That was twelve years ago. And here I am, a propriétaire.
 
Casual acquaintances find it surprising that a single woman would have a house in France. Since I have a full-time job—and a co-op, and two cats—in New York, I’m only able to spend a couple of weeks there twice a year. Why invest in such a remote outpost? Don’t I rent it out? Renting, I respond, would not be worth the hassle. The truth, however, is that the house is a private and precious corner of myself that I’m reluctant to open up to strangers.
 
Close friends, on the other hand, find my owning the house perfectly understandable. They appreciate my love of France. They also know me to be a loner, a tendency that began in childhood and has continued to this day.
 
My father, who died just after I returned from my first European trip (a vicarious pleasure for him), suffered from severe depression, at a time and in a place where it was little understood. He was a self-created recluse, trapped, he felt, in a corporate job, with a wife, by a family, in a community to which he couldn’t—or wouldn’t—relate. He was a dreamer. He read mostly escapist literature: mountain-climbing and deep-sea adventures, foreign explorations, and the like. His often-reiterated message was never to settle down before seeing the world. Relationships could be snares, illusive traps, prisons. He refused to meet any of my beaux, even though I seriously dated a number of young men—they were not part of the future he held for me. I would be going to college and then to Europe, which would prepare me for a life less constrained than his.
 
My mother endured the stress of her marriage because she was a deeply religious person, and strongly committed to family and children. But when I approached marriageable age, she never nudged me in that direction. My two older brothers were settled and married with children.

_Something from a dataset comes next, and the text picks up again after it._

First-principles data

According to r²SCAN, orthorhombic ordered Sc$_{0.75}$In$_{0.25}$N(001) (space group Pmmn, orthorhombic) (12.7 Å film) has an electron affinity of 4.29 eV. At the mBEEF level, Ag1 Cl6 Cs2 Ir1 (space group Fm-3m) (remark: doubtful: it includes the strain energy of another functional's geometry) shows an energy of formation of -1.28 eV per atom. At the r²SCAN level, monoclinic CuGeO$_{3}$ (space group C2/m, monoclinic) (remark: not the ground state) shows a largest spin moment on one atom of 0.695 μB. According to r²SCAN, Sc3Ni2In4 (space group P-6) has a lattice constant a of 7.558 Å and a lattice constant c of 3.490 Å. According to r²SCAN, rhombohedral Mg$_{2}$Au$_{4}$AgAl(11$\bar{2}$0) (space group R$\bar{3}$m, rhombohedral) (9.1 Å film) has a surface energy of 0.92 J/m². At the PET-OMat-S (machine-learned potential) level, CoNi3Cu2 (space group P3m1) shows a bulk modulus of 180 GPa. At the HSE level, a neutral vacant carbon site ($\mathrm{Va_{C}}$) in hexagonal Zr$_{4}$AlC$_{2}$Sb (space group P$\bar{6}$m2, hexagonal) (32-atom cell) shows a density of states within about 0.4 eV of the Fermi level of 0.374 states/eV per atom. According to r²SCAN, monoclinic BaCa$_{3}$Au$_{2}$O$_{4}$Cl$_{2}$ (space group Pm, monoclinic) has a bulk modulus of 57 GPa. According to HISS, a neutral vacant yttrium site ($\mathrm{Va_{Y}}$) (next to 2 Bi, 6 Mg and 6 Y) in orthorhombic Mg$_{5}$Y$_{6}$Bi (space group Immm, orthorhombic) (24-atom cell) has a density of states within about 0.4 eV of the Fermi level of 0.644 states/eV per atom. At the OFR2 level, Al3GaB8 (space group Fmmm) (remark: doubtful: it includes the strain energy of another functional's geometry) shows an energy of mixing from AlB2 and GaB2 in the P6/mmm structure of 13.76 meV/atom. At the r2SCAN+D3(BJ) level, a neutral vacant iridium site ($\mathrm{Va_{Ir}}$) (site 3 of 4) in monoclinic ZrTa$_{3}$Ir$_{4}$Si$_{4}$ (space group Pm, monoclinic) (24-atom cell) shows a density of states within about 0.4 eV of the Fermi level of 0.398 states/eV per atom. According to PET-OMat-S (machine-learned potential), strontium-site calcium ($\mathrm{Ca_{Sr}}$) in rhombohedral Sr$_{2}$Al$_{3}$Sn (space group R$\bar{3}$m, rhombohedral) (1 in 8) has a substitution energy of -0.03 eV.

Her unspoken message to me was that there could be an equally satisfying path in life as an independent woman. I believe she found in me a ticket to the world she herself had never known. By the time I acquired the house in France, my mother was quite elderly and frail. I regret that I was never able to share it with her. She only saw my house in pictures.
 
I secreted the misery of my parents’ life from friends. But there was a price: childhood and adolescence became an isolated, schizophrenic existence. Life within my home seemed the reality; the outside world was a shell surrounding me, false, superficial. People in that world—my school friends, most importantly—were naive, duped, ignorant of the dark side of life.